A former Toledo area businessman is expected to appear in federal court today on charges of money laundering and mail fraud in connection with an alleged insurance scam that targeted real estate agents and appraisers nationwide.

Mark S. Haukedahl, 60, was taken into custody Sunday when he arrived at Cleveland Hopkins International Airport from the Dominican Republic, said Seth Uram, an assistant U.S. attorney.

Mr. Haukedahl, who is being held at the Lucas County jail, is scheduled to appear at 10 a.m. before U.S. Magistrate Vernelis Armstrong in Toledo.

He apparently returned to Ohio as part of negotiations with federal prosecutors. He had been living in the Dominican Republic full time for the last three years, Mr. Uram said.

Until 2004, Mr. Haukedahl operated the Noble Group and the American Real Estate Association, which were based in Springfield Township. They billed themselves as trade associations that arranged discounted professional liability insurance.

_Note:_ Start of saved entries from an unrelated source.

[DFT-r2SCAN] ScNbFe4 (space group P-6m2), at 7.5 gigapascals: density of states within about 0.4 eV of the Fermi level = 0.614 states/eV per atom, spin polarisation near the Fermi level = 5.41 %, largest spin moment on one atom = 2.319 μB
[PET-OMat-S (machine-learned potential)] rock-salt SnSe (space group Fm-3m), -1.5% uniaxial strain along [001]: energy relative to the unstrained cell = 2.436 meV/atom, uniaxial stress, positive in tension = -1.919 GPa
[DFT-PBE] Li2CdSiO4 (space group C2/m), (001)-plane biaxial strain: +2.4%, cell clamped out of plane: hole mass (harmonic mean over directions) = 1.346 m_e, energy relative to the unstrained cell = 7.910 meV/atom, mean in-plane stress, positive in tension = 4.874 GPa
[PW91] ordered GaP0.5As0.5 (space group P-4m2), ε_biax = +0.5% in the (100) plane: hole mass (harmonic mean over directions) = 0.102 m_e, energy relative to the unstrained cell = 0.693 meV/atom, mean in-plane stress, positive in tension = 0.802 GPa
[MACE-MPA-0 (machine-learned potential)] ordered Sn0.5Ge0.5O2 (space group Cmmm): lowest optical phonon at the zone centre (negative if imaginary) = 123.3 cm⁻¹
[DFT-PBEsol] CaF2 (space group Fm-3m): calculated band gap = 7.21 eV; vs observed: band gap = 12.2 eV
[SevenNet-0 (machine-learned potential)] YBO3 (space group R-3c): lowest optical phonon at the zone centre (negative if imaginary) = -740.2 cm⁻¹
[DFT-PBEsol] TaAl (space group P4/mmm), uniaxial ε_[001] = +2%, ε⊥ = 0: energy relative to the unstrained cell = 4.746 meV/atom, uniaxial stress, positive in tension = 4.839 GPa
[rigid-ion Morse (force field)] Zr2TiSiO8 (space group Cmmm): volume = 11.0 Å³/atom
[DFT-PBE] MgAg (space group Pm-3m), lattice fixed to that of MgPd (remark: doubtful): mean Fermi velocity = 12.92 10⁵ m/s
[HSE06@PBE] Ge2SiP3, atomically thin sheet, strained +4.5% along both in-plane axes: calculated smallest direct gap = 1.947 eV
[DFT-PBE] Ta7TiC8 (space group Pmmm), ε_biax = -0.8% in the (001) plane: longest distance from C to its first shell of neighbours = 2.238 Å, strain normal to the (001) plane = 0.444 %
[DFT-PBEsol] CoCrTe4 (space group P21/c) (remark: doubtful): mean distance from the Cr site to its 6 nearest neighbours = 2.628 Å
[DFT-r2SCAN] CrSbCo2O6 (space group Cmcm): largest spin moment on one atom = 2.650 μB
[PBE+U] EuIr2P2 (space group P3221): volume = 18.7 Å³/atom
[PET-OMAD-S (machine-learned potential)] ordered Ge0.75Si0.25O2 (space group C2/m): volume = 9.0 Å³/atom
[PET-OMat-S (machine-learned potential)] WVN2 (space group P3m1): elastic constant C44 = 231.5 GPa, Poisson's ratio (Hill average) = 0.228, longitudinal speed of sound in a polycrystal = 7.605 km/s, transverse speed of sound in a polycrystal = 4.512 km/s, elastic Debye temperature = 702.0 K
[optB88-vdW] ordered ZnS0.5Se0.5 (space group P-4m2): calculated smallest direct gap = 1.511 eV
[DFT-r2SCAN] h-tungsten trioxide (space group P6/mmm): lattice constant a = 7.404 Å, lattice constant c = 3.808 Å, density = 6.388 g/cm³, mean distance to the nearest neighbour = 1.906 Å; vs observed: a = 7.298, c = 3.899 Å (powder, diffraction); WO3 (P21/c): density = 7.16 g/cm³
[DFT-HSE06] Al2AsSb (space group P-4m2), -2% uniaxial strain along [110]: calculated band gap = 1.38 eV
[DFT-r2SCAN] ordered HgSe0.5Te0.5 (space group P-4m2), shear strain of +5.4% between the [110] and [001] directions: calculated band gap = 0.00 eV
[DFT (LDA)] Mg3SeTe2 (space group Imm2), ε_biax = +1.5% in the (010) plane: energy relative to the unstrained cell = 2.500 meV/atom, mean in-plane stress, positive in tension = 0.993 GPa
[PBE+U] Na3LiFe4O8 (space group C2/m): volume = 10.7 Å³/atom
[DFT-PBEsol] fcc nickel (remark: doubtful): elastic constant C11 = 315.9 GPa, elastic constant C12 = 179.5 GPa, Poisson's ratio (Hill average) = 0.290, longitudinal speed of sound in a polycrystal = 6.291 km/s; vs observed: C11 = 246.5 GPa (cubic, single crystal, 298 K), C12 = 147.3 GPa (fcc), Poisson's ratio = 0.32 (fcc, polycrystal), longitudinal speed of sound = 5480 m/s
Q: What does SevenNet-l3i5 (machine-learned potential) give for intermetallic FeCoPd [Pmm2] (remark: doubtful: it relaxed to a cell whose proportions differ from the given one's by over 8%)?
A: The lowest optical phonon frequency at Γ (imaginary shown as negative) is 31.62 1/cm.

Task: estimate the PET-MAD-S 1.6 (machine-learned potential) result for WSe3 [Pm-3m].
Answer: G_VRH 22.73 GPa, Young's modulus E in the Hill approximation 62.25 GPa, elastic stiffness constant C11 176.4 GPa, elastic stiffness constant C12 31.25 GPa, elastic stiffness constant C44 7.61 GPa and Poisson's ratio (Hill) 0.370

Q: What does r2SCAN meta-GGA give for hafnium tungsten oxide (HfWO5) [Pmn21] (-1.5% uniaxial strain along [001], other dimensions held)?
A: The computed min. direct gap is 1.160 eV.

Task: estimate the MACE-MPA-0 (machine-learned potential) result for indium gallium telluride (In3GaTe4) [I422].
Answer: lowest optical phonon frequency at Γ (imaginary shown as negative) -30.52 1/cm

Q: What does DFT (PBEsol) give for gallium aluminum arsenide (Ga3AlAs4) [Cm] (-0.5% biaxial strain in the (001) plane)?
A: The ΔE vs. the undeformed cell is 0.469 meV/atom and the ⟨σ_∥⟩ (tension positive) is -0.667 GPa.

Q: What does DFT (PBE) give for In3Al2As2Sb3 [R3m]?
A: The unit cell dimension a is 4.444 Å, the c-axis length is 54.54 Å, the ρ is 4.880 g cm⁻³, the ⟨d_NN⟩ is 2.666 Å, the smallest first-neighbour distance of aluminum is 2.481 Å and the maximum first-shell Al–neighbour separation r_max is 2.710 Å.

Task: estimate the r²SCAN+SOC result for a nanosheet of lead selenite (PbSeO3).
Answer: CBM depth below vacuum 2.27 eV

Task: estimate the DFT-LDA result for In2Ga3As3P2 [R3m].
Answer: ρ 5.198 g cm⁻³, ⟨d_NN⟩ 2.433 Å, unit cell dimension a 4.030 Å, c-axis length 49.43 Å and average P-site bond length (4 nearest neighbors) 2.477 Å

Task: estimate the PET-OMAD-S (machine-learned potential) result for Nb2CN [Cmmm] (Cmmm order).
Answer: ΔE vs. Amm2 order 0.905 meV/atom

Task: estimate the DFT (PBE) result for In2AlNAs2 [Imm2].
Answer: mean atomic volume 21.9 Å3/atom

Q: What does DFT (PBEsol) give for gallium scandium aluminum nitride (Ga3ScAl2N6) [P31m]?
A: The unit cell dimension a is 5.583 Å, the c-axis length is 5.105 Å, the ρ is 4.725 g cm⁻³ and the ⟨d_NN⟩ is 1.928 Å.

In experiments on Si0.5Ge0.5 (alloy, amorphous), the optical gap is 1.43 eV (film, hydrogenated a-Si,Ge:H, about 50 at.% Ge, magnetron sputtered, Tauc plot).
Task: estimate the GW (G0W0@PBE) result for SiGe [I-4m2] (+3% uniaxial strain along [110], other dimensions held).
Answer: computed band-gap energy 0.80 eV

Task: estimate the PBE+D3(BJ) result for indium gallium aluminum nitride (In3GaAl2N6) [Cm] (+2% biaxial strain in the (100) plane).
Answer: computed band-gap energy 0.77 eV

Q: What does DFT-LDA give for 1T-tantalum diselenide (-1% biaxial strain in the (0001) plane)?
A: The D(E) averaged from about 0.2 eV below to about 0.2 eV above E_F is 0.472 states/eV per atom and the average v_F is 6.017 10⁵ m/s.

Experiment gives Pd2Si (P-62m) a density of 9.6 g/cm³.
Task: estimate the DFT (PBE) result for palladium silicide (Pd2Si) [I4/mmm].
Answer: ρ 8.504 g cm⁻³, ⟨d_NN⟩ 2.483 Å, unit cell dimension a 3.984 Å, c-axis length 5.929 Å and average Pd-site bond length (10 nearest neighbors) 2.713 Å

Task: estimate the DFT (PBE) result for indium gallium aluminum arsenide (InGaAl3As5) [R3m] (+1.5% biaxial strain in the (0001) plane) (remark: doubtful: the gap is so narrow that the bands may be inverted).
Answer: conduction-band effective mass 0.04 m_e

Q: What does DFT (PBE) give for BaZrAu4Al4 [P4mm] (at 4 GPa)?
A: The dilatation ΔV/V is -4.179 %.

Task: estimate the DFT (PBE) result for titanium vanadium phosphide (TiVP2) [Imm2] (+1.6% biaxial strain in the (010) plane).
Answer: D(E) averaged from about 0.2 eV below to about 0.2 eV above E_F 0.878 states/eV per atom, average v_F 1.839 10⁵ m/s, spin polarisation near the Fermi level -21.46 %, largest on-site spin moment 0.213 μB, ΔE vs. the undeformed cell 4.264 meV/atom and ⟨σ_∥⟩ (tension positive) 3.367 GPa

Q: What does r2SCAN meta-GGA give for IrNi3GeSi3 [Pm]?
A: The ΔE_f is -0.48 eV per atom.

Q: What does DFT (PBEsol) give for In4Al2N5P [Cm] (+2.4% biaxial strain in the (001) plane)?
A: The mean atomic volume is 15.5 Å3/atom.

Q: What does DFT (PBE) give for a sheet of Bi4SeTe5?
A: The unit cell dimension a is 4.378 Å, the cell length b is 7.586 Å, the ⟨d_NN⟩ is 3.053 Å, the vertical distance between the top and bottom atoms is 7.641 Å, the smallest first-neighbour distance of selenium is 2.872 Å and the maximum first-shell Se–neighbour separation r_max is 2.915 Å.

Q: What does SevenNet-l3i5 (machine-learned potential) give for intermetallic Fe2PtPdNi8 [Pm]?
A: The lowest optical phonon frequency at Γ (imaginary shown as negative) is 74.81 1/cm.

Q: What does DFT (PBE) give for SrPbCrNbO6 [F-43m] (-2.25% biaxial strain in the (001) plane, other dimensions held)?
A: The net magnetization is 0.30 Bohr magnetons per atom.

Q: What does r2SCAN meta-GGA give for potassium copper selenide (KCu4Se3) [P4/mmm] (+1.2% uniaxial strain along [100])?
A: The mean atomic volume is 19.5 Å3/atom.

But lawsuits filed later claimed that the insurance was bogus, and that Mr. Haukedahl paid small claims to keep the scheme going while pocketing other premiums.

Some 3,000 real estate agents and appraisers were left without liability coverage when the alleged scheme collapsed in 2003 and early 2004, according to court documents. A federal judge in a civil suit in New York described the activities as a "flagrant, intentional, willful, and despicable fraud."

Douglas Ritson, a onetime Toledo attorney who handled claims for the real estate organizations until 2001, pleaded guilty in December to conspiracy to commit mail and wire fraud. He is awaiting sentencing.

For many years, Mr. Haukedahl also operated the former Haukedahl Foundation, a charity that ran Ohio-sanctioned bingo games until they were shut down by state authorities in 2004.

Then-Attorney General Jim Petro said few of the proceeds went to charity, and alleged that some of the games were rigged.